Obviously, if you work with large archives it may take seconds or even minutes to read the files from the archive. So if you were writing some GUI app (WinForms or WPF) you would probably run such code in a separate thread otherwise you will block UI thread and make your app users very upset.

However all I/O operations in this code will be executed in the blocking mode which is considered as "not cool" in 2016. So there are two questions:

  1. Is it possible to get async I/O with System.IO.Compression classes (or maybe with some other third-party .NET library)?
  2. Does it even make sense to do that? I mean compressing/extracting algorithms are very CPU-consuming anyway, so if we even switch from CPU-bound blocking I/O to async I/O, the performance gain can be relatively small (of course in percentage, not absolute values).

UPDATE:

To reply to the answer from Peter Duniho: yes, you're right.
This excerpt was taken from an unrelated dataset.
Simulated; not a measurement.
{"formula": "GdPSe2S2", "space_group": "P-1", "property": "altermagnetism and spin splitting", "method": {"name": "r²SCAN+rVV10", "program": "dft", "known_error": "Its classing of a given order agreed with a second analysis for all 137 antiferromagnets in our tests, so it is as sure as the calculated order and structure."}, "notes": ["These values belong to the calculated collinear order, which may well not be the real one, and another order would have others.", "The remaining notes are on the crystal's structure and ground state.", "The gap in r²SCAN+rVV10 is typically 20 to 30% too narrow, by our tests.", "r²SCAN+rVV10 can choose the wrong magnetic order, or give one to a crystal that really has none."], "caution": "The crystal's structure or ground state is in some doubt; see the notes after the results.", "structure": {"cell": {"a": 6.501, "b": 6.52, "c": 7.09, "alpha": 86.7, "beta": 89.6, "gamma": 89.03}, "sites": [["Gd", "2i", 0.2427, 0.2049, 0.0618], ["P", "2i", 0.2496, 0.7056, 0.2094], ["Se", "2i", 0.2462, 0.6353, 0.9048], ["Se", "2i", 0.2524, 0.4323, 0.395], ["S", "2i", -0.001, 0.1014, 0.7488], ["S", "2i", 0.4946, 0.8955, 0.2467]], "relaxed_in": "r²SCAN+rVV10", "starting_structure": "a calculated one from the Open Quantum Materials Database"}, "values": {"is_altermagnet": false, "largest_spin_moment_within_a_sphere_μB": 6.99}, "ground_state": {"method": "r²SCAN+rVV10", "program": "dft", "energy_above_hull_meV_per_atom": 9, "magnetic_order": "antiferromagnetic", "kind_of_order_is_decided_in_this_method": false}, "notes_on_the_results": {"notes": ["In the calculated order, spins are opposed in all of the Gd–Gd pairs at 4.30 Å and in all at 4.36 Å. The real crystal's pattern can be another.", "It isn't an altermagnet, since an inversion takes one spin's atoms to the other's, which makes the two spins' bands the same at every k-point. None of the orders that were searched is one.", "The remaining notes are on the crystal's structure and ground state.", "The magnetic order is undecided, since the lowest states are too close to rank with confidence.", "The gap depends on the order: in r²SCAN+rVV10 and on the same k-points, another state, with a net moment of 7.0 μB per formula unit, has a gap that is 0.12 eV narrower."]}}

For some reason I didn't think about this option:

using (Stream zipStream = entry.Open())
using (FileStream fileStream = new FileStream(...))
{
    await zipStream.CopyToAsync(fileStream);
}

which definitely works. Thanks!

By the way

await Task.Run(() => entry.ExtractToFile(entry.Name));

will still be CPU-bound blocking I/O operation, just in separate thread consume the thread from the thread pool during I/O operations.

However as I can see developers of .NET still use blocking I/O for some archive operations (like this code to enumerate entries in the archive for example: ZipArchive.cs on dotnet@github). I also found an open issue about the lack of asynchronous API for ZipFile APIs.

I guess at this time we have partial async support but it is far from complete.

Answer

Peter Duniho picture Peter Duniho · Sep 10, 2016
  1. Is it possible to get async I/O with System.IO.Compression classes (or maybe with some other third-party .NET library)?

Depending on what you actually mean by "async I/O", you can do it with the built-in .NET types. For example:

using (ZipArchive archive = await Task.Run(() => ZipFile.OpenRead(zipFilePath)))
{
    foreach (ZipArchiveEntry entry in archive.Entries)
    {
        // Extract it to the file
        await Task.Run(() => entry.ExtractToFile(entry.Name));

        // or do whatever you want
        using (Stream stream = entry.Open())
        {
            // use XXXAsync() methods on Stream object
            ...
        }
    }
}

Wrap these in XXXAsync() extension methods if you like.

  1. Does it even make sense to do that? I mean compressing/extracting algorithms are very CPU-consuming anyway, so if we even switch from CPU-bound I/O to async I/O, the performance gain can be relatively small (of course in percentage, not absolute values).

At least three reasons to do it:

  1. CPUs are very fast. In many cases, I/O is still the bottleneck so asynchronously waiting on I/O is useful.
  2. Multi-core CPUs are the norm. So having one core working on decompression while another does other work is useful.
  3. Asynchronous operations are not entirely, and in some cases not at all, about performance. Asynchronously processing your archives allows a user interface to remain responsive, which is useful.